We then loop through the valid letters dictionary. If the position is a question mark, we remove every word that does not contain that letter. We want to remove all words that have the letter “E” or “S”. This can easily be done with “contains” like before.
for items in letters:
if items['position'] == '?':
df = df[df['words'].str.contains(items['letter'])]Our potential words falls from 3161 to 1601 after this filter.
We know that there is an R in position 3 so we remove all words that do not have an R in position 3. This reduces the possible words from 1601 to just 43.
columns = {0: "first", 1: "second", 2: "third", 3: "fourth", 4: "fifth"}
for items in letters:
column = columns[items['position']]
df = df.loc[df[column] == items['letter']]We know that there is an S and an E in the word but also that the E is not in position 2 and S is not in position 4. We remove all words with an E in position 2 and an S in position 4. This reduces the possible words down to just 13.
After 1 guess, we have eliminated <99% of possible words.
The remaining pool looks like this.
Part 5: Repeat
On our second attempt, 4 words have the minimum score store, stare, snore and snare. The sample picks out “stare” and the game is won.
I decided to run this algorithm for all 5757 words in our pool. It solved for 5237 words with the following distribution:
It solved most words in 4 guesses but almost 10% of words were not solved. I would like to declare victory and say that Wordle is not a 100% solvable game but unfortunately, the solution can be improved.

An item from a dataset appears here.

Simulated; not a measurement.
{"material": "amorphous As₃₁Si₁₃Se₅₆", "nominal_atomic_percent": {"As": 31.0, "Se": 56.0, "Si": 13.0}, "how_its_cells_were_made": "A learned potential (a NEP) cooled 6 melts of about 100 atoms (starting temperature 1200 K) at 0.7 K/ps, under 0.3 GPa, and another, PET-MAD, annealed them. VASP, in r²SCAN+rVV10 without spin, then relaxed each glass's atoms and volume at 0 K. The melts were cooled under a load, which was chosen to bring six trial glasses near their measured densities. So fast a quench leaves more disorder than a real glass has, and the composition may really crystallise or unmix.", "cell": "Number 6 of 6. One cell's values scatter about the glass's.", "atoms_in_the_cell": {"As": 32, "Se": 57, "Si": 13}, "structure": {"method": "A learned potential's quench, last relaxed in r²SCAN+rVV10 by our DFT code.", "cubic_cell_side_angstrom": 14.579, "positions_angstrom": {"As": [[4.24, 1.48, 1.21], [11.23, 5.69, 1.69], [9.13, 13.03, 2.16], [1.23, 8.09, 2.02], [9.54, 1.57, 8.64], [2.3, 3.12, 11.04], [1.55, 6.93, 13.59], [7.89, 10.83, 2.32], [13.26, 2.59, 2.21], [7.67, 10.54, 11.49], [2.23, 1.51, 2.68], [9.26, 3.06, 6.65], [1.63, 9.29, 14.4], [2.51, 3.91, 3.24], [0.98, 11.06, 5.85], [14.46, 0.64, 8.82], [0.66, 7.84, 11.37], [2.75, 7.61, 8.5], [11.65, 3.95, 9.66], [8.42, 12.87, 11.07], [4.18, 12.73, 2.89], [4.28, 7.09, 11.85], [8.16, 1.55, 3.51], [0.67, 0.26, 12.69], [9.06, 4.46, 1.9], [5.37, 10.75, 12.42], [13.52, 1.27, 11.07], [13.72, 3.81, 11.09], [4.35, 3.72, 4.86], [0.98, 3.71, 5.15], [3.78, 12.21, 0.5], [7.19, 2.26, 9.05]], "Se": [[11.34, 0.69, 0.51], [7.99, 6.42, 5.21], [0.56, 12.55, 11.95], [7.37, 7.5, 1.9], [3.95, 8.82, 10.23], [9.22, 13.92, 7.76], [10.17, 2.87, 3.35], [4.42, 7.47, 4.05], [12.49, 0.68, 7.36], [1.77, 13.33, 6.19], [12.74, 3.78, 13.41], [3.26, 10.19, 6.1], [5.85, 11.2, 3.6], [5.28, 8.58, 13.49], [12.31, 5.64, 8.06], [8.92, 13.99, 4.31], [10.53, 8.88, 9.05], [13.2, 0.53, 3.54], [13.9, 9.01, 8.25], [7.3, 2.09, 5.69], [11.63, 11.5, 6.34], [6.28, 13.91, 10.63], [7.07, 10.57, 9.15], [9.09, 3.53, 14.24], [4.63, 6.35, 7.65], [11.2, 0.74, 11.35], [2.33, 0.69, 10.99], [14.44, 13.12, 0.81], [7.28, 2.58, 11.45], [10.1, 5.21, 11.04], [3.84, 3.69, 12.94], [0.34, 2.93, 8.55], [5.66, 13.04, 6.87], [12.95, 7.11, 11.45], [13.87, 9.62, 13.86], [6.28, 5.92, 11.13], [12.21, 12.25, 9.67], [3.42, 12.1, 9.38], [14.49, 6.48, 0.78], [10.69, 6.83, 14.24], [8.78, 10.0, 4.41], [11.03, 7.54, 3.2], [5.58, 0.1, 2.6], [4.14, 3.13, 9.47], [5.87, 4.22, 3.03], [1.56, 6.05, 9.96], [8.58, 13.93, 13.25], [0.74, 2.33, 0.97], [13.52, 4.22, 3.96], [1.42, 6.04, 5.77], [8.06, 4.39, 8.24], [14.04, 9.46, 2.96], [11.5, 11.88, 13.22], [6.07, 11.9, 14.4], [0.77, 11.34, 3.48], [3.48, 14.4, 14.19], [11.29, 11.97, 2.5]], "Si": [[3.71, 5.93, 5.59], [3.54, 12.22, 7.1], [12.06, 10.41, 8.31], [8.82, 7.85, 3.64], [12.49, 13.78, 1.81], [5.38, 3.82, 11.29], [5.68, 12.39, 9.07], [13.75, 11.85, 13.62], [12.42, 7.57, 9.27], [10.72, 4.79, 13.2], [6.35, 6.37, 3.6], [10.85, 14.05, 13.24], [11.42, 13.29, 7.79]]}}, "density": {"method": "The volume that VASP's r²SCAN+rVV10 gave after the learned potential's quench.", "known_error": "It was about 4% under the measured density in 32 chalcogenide glasses and films.", "g_per_cm3": 3.89}, "thermal_conductivity": {"method": "Calculated by the harmonic theory of Allen and Feldman, in r²SCAN+rVV10 without spin, by our plane-wave PAW DFT code. That relaxed the cell's atoms again at its volume, to 0.003 eV/Å, and found its force constants by perturbation theory, at 300 eV and Γ. They were interpolated to 4×4×4 wavevectors, with the long-ranged forces of the Born charges. A mode's diffusivity sums its couplings to the others by the heat flux, and we gave that sum's delta function a Gaussian's standard deviation of 0.43 meV, which is four spacings of the lower half of the modes. The modes have Bose–Einstein statistics, and the structure is frozen at every temperature. Anharmonicity, the long free paths of sound waves, any electrons' heat and a film's interfaces are left out.", "known_error": "It usually reads low, and it failed its check on changes. For about 35 chalcogenide glasses and films at room temperature, it gave a median of about 0.75 of the measured value, and 0.6 to 1.15 for eight in ten. Most bulk selenides read about 0.7, as did Ge₂Sb₂Te₅, the best-measured film, while one laboratory's films and two Te-rich glasses mostly read high. It followed the changes among bulk Ge–Ga–Se glasses, but among like tellurides it did worse than assuming none. Other temperatures are unchecked, and many such glasses soften or crystallise below 600 K.", "at_300_k_w_per_m_k": 0.142, "along_x_y_and_z_at_300_k_w_per_m_k": [0.133, 0.158, 0.136], "by_temperature_w_per_m_k": {"100 K": 0.126, "150 K": 0.135, "200 K": 0.139, "250 K": 0.141, "300 K": 0.142, "400 K": 0.144, "500 K": 0.144, "600 K": 0.145}}, "dielectric_response": {"method": "Perturbation theory in r²SCAN+rVV10 by our DFT code, on one shifted k-point, with the ions' part from the harmonic modes at Γ. One soft mode can dominate that part in a cell.", "known_error": "These weren't checked against measurements, and defect levels in a quenched cell's gap can inflate them. In 99 chalcogenide cells the electronic constant was a median 6% above that of a method in VASP, and the static one 9%.", "electronic_dielectric_constant": 6.53, "static_dielectric_constant": 8.92, "mean_born_charges_e": {"As": 1.11, "Se": -1.17, "Si": 2.39}}, "run_times": ["r²SCAN+rVV10 relaxation, perturbation theory with a field and Allen–Feldman sums in our DFT code (102 atoms): 1,189 s on 16 vCPUs (AMD EPYC)."]}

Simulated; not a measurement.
{"formula": "BaFe2S4", "space_group": "I4/m", "property": "refractive index and optical absorption", "method": {"name": "r²SCAN by independent particles, moved to HSE06's gap, without excitons, local fields, phonons or spin–orbit coupling", "program": "dft", "known_error": "We have no test on magnets, and in our tests on 54 other crystals with direct gaps over 1.2 eV, it missed the refractive index measured below the gap by 3% on average."}, "notes": ["In a magnet one shift for all transitions is crude, and those within an ion's own shell, which colour many such crystals, are missing.", "HSE06 can open a false gap in a magnetic chalcogenide, pnictide or intermetallic compound of V, Cr, Fe, Co or Ni that is really a metal, or make a real gap far too wide: in one of our tests three times the measured one.", "The onsets share the error of HSE06's gap. In our tests on 44 magnetic insulators of 3d metals, HSE06 missed the measured gap, mostly an edge of absorption, by 0.7 eV on average, and was usually too wide.", "Coordinates of k are in the reciprocal axes of the conventional cell.", "The remaining notes are on the crystal's structure and ground state.", "A real form can lie above another if it is made at high pressure or temperature. DFT can also misrank two forms, as r²SCAN puts rutile above anatase, and hcp Co above bcc.", "r²SCAN can choose the wrong magnetic order, or give one to a crystal that really has none."], "caution": "Some of these results are doubtful; see the notes after them.", "structure": {"cell": {"a": 7.751, "c": 5.351}, "sites": [["Ba", "2a", 0, 0, 0], ["Fe", "4d", 0, 0.5, 0.25], ["S", "8h", 0.1946, 0.3802, 0]], "relaxed_in": "r²SCAN", "starting_structure": "a calculated one from the Materials Project"}, "values": {"refractive_index_at_long_wavelengths": 2.61, "electronic_permittivity": 6.81, "refractive_index_at_589_nm": 2.96, "refractive_index_at_589_nm_by_polarisation": {"across c": 2.81, "along c": 3.23}, "birefringence_at_long_wavelengths": 0.303, "birefringence_at_589_nm": 0.419, "abbe_number": null, "onset_of_direct_absorption_at_1_per_μm_eV": 2.66, "onset_above_band_gap_eV": 0.3, "onset_of_direct_absorption_at_10_per_μm_eV": 2.68, "direct_absorption_at_589_nm_per_μm": 0, "efficiency_of_an_ideal_solar_cell_0.5_μm_thick_by_direct_absorption_percent": 8.3}, "ground_state": {"method": "r²SCAN", "program": "dft", "energy_above_hull_meV_per_atom": 9, "magnetic_order": "antiferromagnetic"}, "notes_on_the_results": {"notes": ["Every transition is moved up by 1.12 eV, which makes the least direct gap 2.66 eV, as in HSE06. The band gap in HSE06 is 2.36 eV, and without phonons nothing is absorbed between the two.", "The transition across r²SCAN's least direct gap, at a point near k = (0.52, 0.09, 0.49), is weak: its Kane energy 2|p|²/m is 0.34 eV, as a mean over polarisations (0.24 across c and 0.55 along c). The first transition at that point whose mean Kane energy is 1 eV or more lies 3.01 eV higher. But absorption is strong just above that gap, so the transition across the least direct gap doesn't describe the edge.", "Up to 10 eV, the mean ε₂, smoothed, has peaks of 10 at 3.2 eV, 8.1 at 4.3 eV, 5.9 at 5.1 eV and 4.8 at 8.6 eV.", "The mean index rises by 0.5355 from 656 to 486 nm, for an Abbe number of 3.7, which doesn't count, since the crystal absorbs at or near those wavelengths.", "Sunlight (AM1.5G) offers 8.1 mA/cm² above the band gap of 2.36 eV, of which a film 500 nm thick on a mirror, with no reflection at its front, absorbs 4.4. With only the radiative loss of a perfect absorber with that gap, a film's efficiency would be 8.3%. That counts only direct absorption. With so indirect a gap a real film also absorbs with a phonon's help, as silicon does, and could be far more efficient.", "The remaining notes are on the crystal's structure and ground state.", "The crystal lies 9 meV per atom above another structure of this formula, one from the Materials Project in space group I422.", "Without a U, the gap in r²SCAN of a compound with moments on an open d shell can be several times too narrow."]}, "run_times": {"this_property": ["HSE06 single point with band energies (7 atoms, 45 k-points, bands at 5 k-points, spin-polarised): 2.4 min on 16 vCPUs (AMD EPYC).", "r²SCAN single point with independent-particle optics, 2 runs (7 atoms, 256 k-points, spin-polarised): 57 s (1 k-point for the optics, 28 empty bands) and 7.7 min (46 empty bands) on 4 vCPUs (Intel Xeon).", "Together these used 73 vCPU-minutes."]}}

Part 6: Adding a heuristic
Looking through the logs I noticed that words like “water” were not being solved as it would guess “later” around attempt 3 and be left with “cater”, “dater”, “hater”, “mater”, “pater” and “water” and its only option would be to try each one and hope to get the answer.
If it were to try a word like “champ” it could eliminate “cater”, “hater”, “mater” and “pater” with 1 guess, leaving just “dater” and “water” to try on the next attempt.
So I decided to check when recommending a word, if there is more 3 or more letters picked and we have 4 or less guesses, we would use a different method to pick a word.
I decided to rescore the pool of words and give points if it is one of the remaining letters in a remaining column.
We pass in the chose letters, letter value dictionary, vacant positions and a column map.
We derive the remaining letters by looking at the vacant positions and taking every unique letter from the column.
We change the column map so that every remaining letter gets -20 instead of their original score. We map and add up their scores like we did previously and add a 40 point penalty for duplicate letters.
We finally take the best scoring word and return that as our chosen word. For “water” this is “champ”.
Using this method, our words unsolved falls from 500 to 150. Our distribution significantly changes as the majority of words are solved on the 6th attempt. I can now solve 97.5% of words on Wordle.
However, 97.5% is not 100%. If Wordle were to choose a word like “Kooks” it would be almost impossible to get under any rational approach as it has only 3 unique letters and the 5th least frequent letter in English. You would have to play Wordle like my younger sister and get lucky by picking “looks” and then guessing “kooks” instead of “books” or “cooks”.